In Charlotte Brontë's Jane Eyre, Thornfield Hall is home to the novel's Byronic hero, Mr Rochester. It's here that Jane comes to work as a governess to his young ward, Adèle. The house represents a 'field of thorns' that our heroine must traverse, but it's also her first true home and one of the most important settings in the novel. And although Thornfield Hall was a fictitious creation, there's evidence to suggest it was based it on a real place, if not several different places.
I recently had the opportunity to visit North Lees Hall and Norton Conyers, two houses claiming to be the original Thornfield. Both houses boast a connection to the author: Charlotte visited North Lees while staying with her school friend Ellen Nussey in Hathersage and she came to tour Norton Conyers when she was working as a governess in nearby Skipton. And at first glance, both houses match the description in the novel: "It was three stories high, of proportions not vast, though considerable: a gentleman's manor-house, not a nobleman's seat: battlements round the top gave it a picturesque look."
But on further inspection, Norton Conyers seems to match more of the features mentioned in the text: a sunken fence, an area once used as a rookery and most notably, an attic room, where a 'madwoman' was kept in the 18th Century.

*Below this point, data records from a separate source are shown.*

First-principles data

| compound | case | theory | remark | result |
|---|---|---|---|---|
| thermal NiSi ALD on Ni/Si-terminated NiSi(111) using Ni(iPr-dad)2/SiH2Cl2 cycles | doses: 10 Pa for 2 s then 100 Pa for 10 s, with 5 s purges, iPr-dad: 1,4-diisopropyl-1,4-diazabutadiene | a mean-field microkinetic model on rev-vdW-DF2 (worse than guessing on published processes) | this model missed its lab check; growth from the precursor alone may be false; the model has no sink for the precursor's carbon, so any that stays limits growth; some by-products' volatility is assumed; no growth of NiSi, with solid Si3N4 favoured; that may be false, as this functional puts deposition too far uphill; not yet steady | net number of Ni atoms deposited per unit area per cycle at 100 °C 0.00 atoms/nm²; net number of Si atoms deposited per unit area per cycle at 100 °C 0.00 atoms/nm² |
| thermally activated (plasma-free) ALD of NiSi2 on NiSi2(111) with Si termination, exposures in the order Ni(PF3)4, SiHCl3, H2 | doses: 10 Pa for 2 s then 100 Pa for 10 s then 100 Pa for 10 s, with 5 s purges | a mean-field microkinetic model on rev-vdW-DF2 (worse than guessing on published processes) | this model missed its lab check; saturation is unsure, as dense layers rebuild the surface; no growth of NiSi2; that may be false, as this functional puts deposition too far uphill | net number of Ni atoms deposited per unit area per cycle at 400 °C 0.00 atoms/nm²; net number of Si atoms deposited per unit area per cycle at 400 °C 0.00 atoms/nm² |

mBEEF gives HfIr5Al4 (space group P4/mmm) (+2.25% uniaxial strain along [001], other dimensions held) a density of states within about 0.2 eV of the Fermi level of 0.189 states/eV per atom, an energy relative to the unstrained cell of 8.335 meV/atom and a uniaxial stress, positive in tension of 8.539 GPa.
MS-B86bl predicts that hexagonal Ir₂B₃ (space group P6₃/mmc, #194) has a formation energy of -0.09 eV/atom.
HSE06 hybrid DFT predicts that B20 CrGe (remark: doubtful: the cell isn't fully relaxed) has a density of states within about 0.2 eV of the Fermi level of 0.236 states/eV per atom, a spin polarisation near the Fermi level of -56.83 % and a largest spin moment on one atom of 3.136 μB.
DFT-LDA predicts that rhombohedral Pt₃Cu₂ (space group R-3m, #166) has a volume of 13.4 Å³/atom.
r2SCAN meta-GGA predicts that monoclinic Nb₄Ir₃Pt (space group P2/m, #10) has a formation energy of -0.64 eV/atom.
r2SCAN meta-GGA gives KNbN2 (space group Fd-3m) (remark: doubtful: two programs disagree under PBEsol) a formation energy of -0.94 eV/atom.
HSE03+SOC predicts that monoclinic AuSi₄P₂ (space group C2/m, #12) has a calculated band gap of 0.00 eV.
r2SCAN meta-GGA predicts that ZnIn2SnSb4 (space group Amm2) has a volume of 33.4 Å³/atom.
TASK gives rhombohedral CuCN (space group R3m, #160) an electron effective mass of 0.53 m_e.
MACE-MPA-0 (machine-learned potential) gives Ta6W5Al (space group Immm) a bulk modulus of 277 GPa.
r2SCAN meta-GGA gives hexagonal InNi₅ (space group P-62m, #189) a density of states within about 0.2 eV of the Fermi level of 1.175 states/eV per atom, a spin polarisation near the Fermi level of -61.60 % and a largest spin moment on one atom of 0.542 μB.
PBEsol+SOC gives tetragonal PuOs₂Ge₂ (space group I4/mmm, #139) a density of states within about 0.2 eV of the Fermi level of 1.560 states/eV per atom, a largest spin moment on one atom of 4.521 μB and a largest orbital moment on one atom, in size of 2.376 μB.
SCAN gives hexagonal W₃GaC₂ (space group P6₃/mmc, #194) (remark: doubtful: it includes the strain energy of another functional's geometry) a formation energy of 0.27 eV/atom.
DFT (PBEsol) gives tetragonal KHBr₂ (space group I4/mcm, #140) a calculated band gap of 4.40 eV.
optB88-vdW gives monoclinic CoTi₂S₄ (space group C2/m, #12) (at 2 GPa) a calculated band gap of 0.00 eV.
LAK gives Hg3Be2Se3Te2 (space group R3m) (at 4 GPa) a density of states within about 0.2 eV of the Fermi level of 0.373 states/eV per atom.
r2SCAN meta-GGA predicts that orthorhombic Hf₂W₂N₃ (space group Imm2, #44) has a formation energy of -0.93 eV/atom.
DFT-LDA gives trigonal Au₂In₂Sb (space group P-3m1, #164) (-2% biaxial strain in the (0001) plane) (remark: doubtful) a density of states within about 0.2 eV of the Fermi level of 0.373 states/eV per atom.
r²SCAN+rVV10 gives TiPdS2 (space group P-6m2) a volume of 17.7 Å³/atom.
r2SCAN meta-GGA gives Na2CdBr4 (space group Cmmm) (-1.5% uniaxial strain along [001]) an onset of strong absorption (10 per μm) of 4.724 eV, a reflectance at 589 nm of 9.001 %, a refractive index at 589 nm of 1.857, an extinction coefficient at 589 nm of 0.000, a refractive index at 193 nm of 2.322 and an extinction coefficient at 193 nm of 0.410.
r2SCAN meta-GGA gives tetragonal Ca₂TlGaN₂ (space group P4mm, #99) a density of 6.034 g/cm³, a mean distance to the nearest neighbour of 2.126 Å, a lattice constant a of 3.647 Å, a lattice constant c of 7.910 Å and a mean distance from the Tl site to its first shell of neighbours of 2.168 Å.
vdW-DF2 predicts that PdNiInSn (space group P4mm) (-2.4% uniaxial strain along [001]) has a density of states within about 0.2 eV of the Fermi level of 0.463 states/eV per atom and a mean Fermi velocity of 6.230 10⁵ m/s.
r2SCAN meta-GGA predicts that Ti2FeIr2PdZnGa (space group I212121) (-2.4% uniaxial strain along [100]) has a magnetic moment of 0.07 μB/atom.
r²SCAN+rVV10 predicts that orthorhombic LaYCu₄Si₄ (space group Cmmm, #65) has a formation energy of -0.63 eV/atom.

DFT results

Ni₂Te₃O₈ (#15) was studied in r²SCAN+U, where its volume equals 14.2 Å³/atom.
Within DFT-r2SCAN, AlSb₃O₆ (#36) is found to have a density of 5.14 g/cm³, an energy above competing phases of 175 meV/atom and a cohesive energy of 4.54 eV/atom.
Within HSEsol, CaSc₂Se₄ (#10) is found to have a calculated least direct gap of 1.43 eV, a density of 4.28 g/cm³ and an energy above competing phases of 9 meV/atom.
Within RPBE, the (130) facet of Zn₂InBi₅ (#8) is found to have a surface energy of 0.19 J/m2.
Within DFT-r2SCAN, Hf₄AgZn (#123) is found to have a calculated band gap of 0.00 eV.
The (100) facet of MgNi₃C (#221) (slab: large) was studied in RPBE, where its adsorption energy of H by RPBE equals -0.46 eV.
Within DFT-r2SCAN, half-Heusler NbIrGe is found to have a volume of 17.9 Å³/atom. As measured, NbIrGe (Pnma) has a volume of 15.52 Å³/atom (diffraction).
NiAs-type IrSb was studied in DFT-PBEsol, where its volume equals 19.3 Å³/atom.
Within DFT-PBEsol, Ta₅VC₆ (#12) is found to have a formation energy of -0.63 eV/atom.
Within r²SCAN+rVV10, AgMg₂AlSe₄ (#121) is found to have a bulk modulus of 56 GPa.
The (100) facet of Gd₃B₂N₄ (#71) was studied in DFT-r2SCAN, where its work function equals 3.11 eV.
The (210) facet of B2 ScIr (#221) was studied in DFT-r2SCAN, where its surface energy equals 2.36 J/m2.
SrLa₄Si₃O₁₃ (#147) (without spin polarization) was studied in DFT-r2SCAN, where its volume equals 14.1 Å³/atom.
Ag2BeSnS4 (I-4) was studied in DFT-HSE06, where its calculated band gap equals 2.09 eV.
LiMg₃Ga₈ (#156) was studied in DFT-r2SCAN, where its magnetic moment equals 0.00 μB/atom.
Within r²SCAN+rVV10, Er₂MgSe₄ (#62) (remark: 4f moments left out) is found to have a magnetic moment of 0.00 μB/atom.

[GGA-PBEsol] HfS6Zr2 in C2/m (remark: doubtful: it includes the strain energy of another functional's geometry): formation energy per atom = -1.60 eV/atom
[HSE06] Ba2CdP2 in Cmc21: computed minimum direct energy gap = 1.387 eV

Simulation summary

monoclinic Pd6Mn5Ge (space group C2/m) was studied in DFT-r2SCAN, where its mean Bader basin volume (Mn) equals 11.4 Å³, its mean Bader basin volume (Pd) equals 17.6 Å³ and its mean Bader basin volume (Ge) equals 14.7 Å³.

Within r2SCAN+rVV10 shifted to the HSE06 gap, rhombohedral GdNa3Br3Cl3 (space group R3) is found to have an onset of direct absorption at 1 per μm of 5.79 eV, a theoretical onset above band gap of 0.27 eV, an onset of direct absorption at 10 per μm of 7.03 eV, a direct absorption at 589 nm of 0.00 per μm and an efficiency of an ideal solar cell 0.5 μm thick by direct absorption of 0.0 %.

Within r2SCAN+U, double perovskite FeSr2SbO6 (space group P2_1/c) is found to have an energy above hull of 0.0 meV/atom, a density of 5.97 g/cm³ and a formation energy with spin-orbit coupling of -2.459 eV/atom.

rhombohedral Ti4PdS8 (space group R-3m) was studied in DFT-r2SCAN, where its interband ε2 (3 eV) equals 7.6 and its interband ε2 (5 eV) equals 7.8.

Just over the battlements on the north side of the house, there's a small, round window belonging to the attic room.
Home to Sir James and Lady Graham, this late medieval manor house has belonged to the noble Graham family since 1624. Not open to the public, the property is currently undergoing major restorations in preparation for a 2013 opening. And it was during some of these recent renovations that workers uncovered a hidden staircase leading to the attic.
The steps lead to the third floor, through a maze of empty attic rooms and to a small room at the back of the house. It's here that a mentally ill woman was kept away from public view. It's not known whether the woman was member of the family or a servant, but the room tells the tragic story of her life.
In the novel, Charlotte Brontë describes Mrs Rochester living in a window-less room, so the Norton Conyers room isn't a perfect match. While visiting the house, Charlotte probably wouldn't have seen the attic, but she would have heard stories of the house's 'madwoman'.